The event began with the faculty dean, Dr. Ali Takach giving a welcoming speech to the two guests. The dean stated that the seminar was part of a series of specialized seminars the faculty is organizing for its students in order to further develop their journalistic skills and expertise.
Al Mayadeen War Correspondent Ogarit Dandash then gave a speech explaining the implications of covering the aftermaths of war on a professional and humanitarian level. She also spoke about the psychological effects war coverage has on correspondents, taking the Syrian war as an example. In the context of her speech, Dandash also discussed the fieldwork requirements for reporters on the military confrontation lines, which she says comes from professional skills and experience acquired over time. She stressed the importance of “increasing and transferring experiences to fellow journalists in order to deal properly with the military and logistical conditions in the field.”

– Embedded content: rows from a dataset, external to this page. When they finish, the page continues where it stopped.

r²SCAN predicts that CoS$_{2}$ (cobalt disulfide) (Pa$\bar{3}$, cubic) has a slope of ω(P) for the highest-energy phonon of 2.1 cm-1/GPa, a Grüneisen parameter of the highest-frequency mode of 0.57, a γ$_{min}$ for phonon modes with ω ≥ 50 cm-1 of 0.32 and a B of 117 GPa. In the lab, it shows a bulk modulus of 118.3 GPa (cattierite, single crystal, linear P-V fit to 3.6 GPa, static compression).
r²SCAN gives Mg3In (P63/mmc) a slope of ω(P) for the highest-energy phonon of 9.4 cm-1/GPa, a Grüneisen parameter of the highest-frequency mode of 1.65, a γ$_{min}$ for phonon modes with ω ≥ 50 cm-1 of 1.3 and a B of 44 GPa.
r²SCAN gives α-gallium oxide a slope of ω(P) for the highest-energy phonon of 4.6 cm-1/GPa, a Grüneisen parameter of the highest-frequency mode of 1.53, a γ$_{min}$ for phonon modes with ω ≥ 50 cm-1 of 0.6 and a B of 234 GPa. Experiment gives it a bulk modulus of 220 GPa (powder, synchrotron X-ray diffraction in a diamond-anvil cell).
r²SCAN+rVV10 gives Bi10Te3 (R-3m) a slope of ω(P) for the highest-energy phonon of 1.6 cm-1/GPa, a Grüneisen parameter of the highest-frequency mode of 0.40, a γ$_{min}$ for phonon modes with ω ≥ 50 cm-1 of -0.2 and a B of 32 GPa.
r²SCAN predicts that Nd$_{3}$S$_{4}$ (I$\bar{4}$3d, cubic) has a slope of ω(P) for the highest-energy phonon of 4.7 cm-1/GPa, a Grüneisen parameter of the highest-frequency mode of 1.37, a γ$_{min}$ for phonon modes with ω ≥ 50 cm-1 of 0.9 and a B of 84 GPa.
r²SCAN predicts that Sr$_{4}$Zn$_{3}$F$_{14}$ (P$\bar{6}$2m, hexagonal) has a slope of ω(P) for the highest-energy phonon of 6.7 cm-1/GPa, a Grüneisen parameter of the highest-frequency mode of 1.06, a γ$_{min}$ for phonon modes with ω ≥ 50 cm-1 of -0.9 and a B of 78 GPa.
r²SCAN+U predicts that Ti$_{2}$(SO$_{4}$)$_{3}$ (titanium(III) sulfate) (P$\bar{1}$, triclinic) has a slope of ω(P) for the highest-energy phonon of 0.9 cm-1/GPa, a Grüneisen parameter of the highest-frequency mode of 0.03 and a B of 41 GPa.
r²SCAN gives Li2PdGa (F-43m) a slope of ω(P) for the highest-energy phonon of 6.6 cm-1/GPa, a Grüneisen parameter of the highest-frequency mode of 1.17, a γ$_{min}$ for phonon modes with ω ≥ 50 cm-1 of 1.17 and a B of 75 GPa.
r²SCAN+rVV10 predicts that chalcopyrite CdGeAs2 (I-42d) has a slope of ω(P) for the highest-energy phonon of 5.9 cm-1/GPa, a Grüneisen parameter of the highest-frequency mode of 1.42, a γ$_{min}$ for phonon modes with ω ≥ 50 cm-1 of -0.1 and a B of 64 GPa. Experimentally, it has a bulk modulus of 69.7 GPa.
r²SCAN gives Th$_{2}$Pd$_{2}$In (P4/mbm, tetragonal) a slope of ω(P) for the highest-energy phonon of 2.8 cm-1/GPa, a Grüneisen parameter of the highest-frequency mode of 1.90, a γ$_{min}$ for phonon modes with ω ≥ 50 cm-1 of 1.4 and a B of 107 GPa.
r²SCAN+rVV10 gives C$_{12}$H$_{16}$CoN$_{2}$O$_{8}$ (Imm2, orthorhombic) a slope of ω(P) for the highest-energy phonon of -9.7 cm-1/GPa, a Grüneisen parameter of the highest-frequency mode of -0.09 and a B of 32 GPa.
r²SCAN gives LaCu$_{2}$Si$_{2}$ (I4/mmm, tetragonal) a slope of ω(P) for the highest-energy phonon of 6.0 cm-1/GPa, a Grüneisen parameter of the highest-frequency mode of 1.90, a γ$_{min}$ for phonon modes with ω ≥ 50 cm-1 of 1.66 and a B of 113 GPa.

Dandash spoke about the dangers field reporters and correspondents face on the battlefield. She offered instructions on how journalists should examine large amounts of information during difficult circumstances and avoid making mistakes that could affect their credibility. Dandash also briefly addressed the competition journalists face today, especially from social media, in regards to publishing news fast.

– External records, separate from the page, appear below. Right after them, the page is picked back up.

DFT results

Q: What does r2SCAN+rVV10 give for the (110) surface of ZnSb2O4 [P42/mbc]?
A: The surface energy is 0.44 J/m².

Task: estimate the the Bethe-Salpeter equation (on r2SCAN's bands) result for Pb3TiO5 [P21].
Answer: lowest singlet exciton binding energy from the Bethe–Salpeter equation 0.413 eV, E(first non-dark singlet) − E(S1) 0.000 meV and singlet–triplet exchange splitting of the lowest exciton 168.8 meV

Q: What does r2SCAN meta-GGA give for Hf2Cr2C3 [C2/m, no. 12]?
A: The B0 is 194 GPa.

Task: estimate the r2SCAN meta-GGA result for V_O^{0} in bismuth tungsten oxide [Aea2, no. 41] (O-rich).
Answer: ΔEf 3.85 eV

Q: What does r2SCAN meta-GGA give for anosovite-type tritantalum pentanitride?
A: The ε∞ is 9.41, the frequency of the softest optical mode at the Brillouin-zone center is 87 1/cm and the frequency of the highest optical mode at the Γ point (LO–TO splitting included) is 954 1/cm.

Task: estimate the r2SCAN meta-GGA result for Cu5Au3 [Cmmm, no. 65].
Answer: total magnetic moment per atom 0.00 μ_B/atom

Q: What does r2SCANh give for zinc-blende BeS [F-43m] (no spin)?
A: The theoretical direct band gap is 6.88 eV and the ρ is 2.37 g/cm^3.
Experiment gives BeS (cubic, F-43m) a density of 2.36 g/cm³ (298 K).

Q: What does r2SCAN+rVV10 give for K2SrAu4 [R-3m, no. 166]?
A: The formation energy per atom is -0.44 eV per atom.

Task: estimate the r2SCAN+rVV10 result for Cs2HfO3(110) surface [Cmcm, no. 63].
Answer: electron affinity Eea calculated with a semilocal XC functional -1.07 eV and VBM depth below vacuum (semi-local functional) 3.47 eV

Q: What does r2SCAN+U give for a neutral O vacancy in Li2Mn2Si2O7 [Ama2] (O-rich)?
A: The ΔEf is 5.99 eV.

Q: What does r2SCAN meta-GGA give for Cs2MgBr4 [I4/mmm]?
A: The modulus of rigidity (G) is 7 GPa and the Young's modulus is 19 GPa.

Task: estimate the r2SCAN+rVV10 result for MgAl2SiN4 [I-42m].
Answer: equilibrium crystal shape (ECS) elongation 1, flatness of the equilibrium crystal habit 1.011, dominant facet family's share of the equilibrium crystal shape (ECS) area 63 %, average surface energy of the equilibrium crystal shape 2.60 J/m², formation energy of a 5 nm nanoparticle -1.284 eV per atom and ECS sphericity 0.91

Q: What does r2SCAN+rVV10 give for Rb3GaSb2 [Ibam, no. 72]?
A: The modulus of rigidity (G) is 8 GPa and the Young's modulus is 21 GPa.

Q: What does r2SCANh give for MnAlSiO5 [Pnnm, no. 58]?
A: The theoretical direct band gap is 3.37 eV, the ρ is 3.46 g/cm^3 and the energy above the lowest-energy combination of other phases is -17 meV/atom.

Q: What does r2SCAN+rVV10 give for MgZn3O4(010) surface [Pmn21, no. 31]?
A: The VBM depth below vacuum (semi-local functional) is 6.47 eV and the electron affinity Eea calculated with a semilocal XC functional is 4.55 eV.

Task: estimate the r2SCAN meta-GGA result for MnNi3Ge2 [P21/m, no. 11].
Answer: B0 143 GPa

Q: What does r2SCAN meta-GGA give for Hf3TiN(100) surface [C2/m, no. 12]?
A: The surface energy is 2.25 J/m².

Task: estimate the r2SCAN meta-GGA result for Ag7Au2 [P-31m, no. 162].
Answer: total magnetic moment per atom 0.00 μ_B/atom

Q: What does r2SCAN+rVV10 give for Sb4SiSe8(111) surface [F-43m, no. 216]?
A: The surface energy is 0.35 J/m².

Task: estimate the r2SCAN meta-GGA result for AuAlS2 [P3m1, no. 156].
Answer: theoretical direct band gap 1.83 eV

Task: estimate the r2SCAN+rVV10 result for TlTeF5(101) surface [Pnma, no. 62].
Answer: surface energy 0.23 J/m²

Task: estimate the r2SCAN meta-GGA result for TlSc3N2 [P63/mmc, no. 194].
Answer: formation energy per atom -1.59 eV per atom

Q: What does r2SCAN+rVV10 give for ZnBeSi2N4 [I-4, no. 82]?
A: The volume is 9.2 Å3/atom.

Task: estimate the r2SCAN+rVV10 result for plumbous bromide [P-3m1, no. 164].
Answer: volume 35.2 Å3/atom
In the lab, PbBr2 (Pnma) shows a volume of 30.34 Å³/atom (diffraction).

Dandash concluded her speech discussing the humanitarian aspects of reporters since they are “usually affected by the circumstances surrounding them and this can be reflected in their media performances.” She said journalists should always humanize their work, making it compatible with the amount of pain and violence they are experiencing in countries suffering from war and tragedy.
Following this, Alikhbaria Syria journalist Hussein Mortada, delivered a speech titled “The Dialectic of Media and Psychological Wars: A Reporter’s Experience on the Frontlines of the War in Syria.” He discussed the War Media Center’s experience since its foundation and how it historically managed its war coverage starting in the 1980s. Mortada reviewed the psychological role the resistance played during the documentation and broadcasting of its operations, which worked to refute the stories published by the occupation.
Mortada then referred to the psychological warfare methods adopted by some media outlets, noting that “it is impossible for the media to be neutral, especially when a country is in danger.” Speaking about the media war in Syria, Mortada explained that “the media was the one who was making policy in the war on Syria.” He said this was evident through the media pressure on social media and the subsequent meetings at the UN Security Council.
On the other hand, Mortada gave examples from his personal experiences as a correspondent in Syria. He discussed how his journalistic work progressed from what began as a defensive state of mind, denying the fall of military sites and areas, to attacking at a later stage, considering the media war was focusing on psychological factors in order to cause frustration. He stressed the need for the media to remain professional and credible.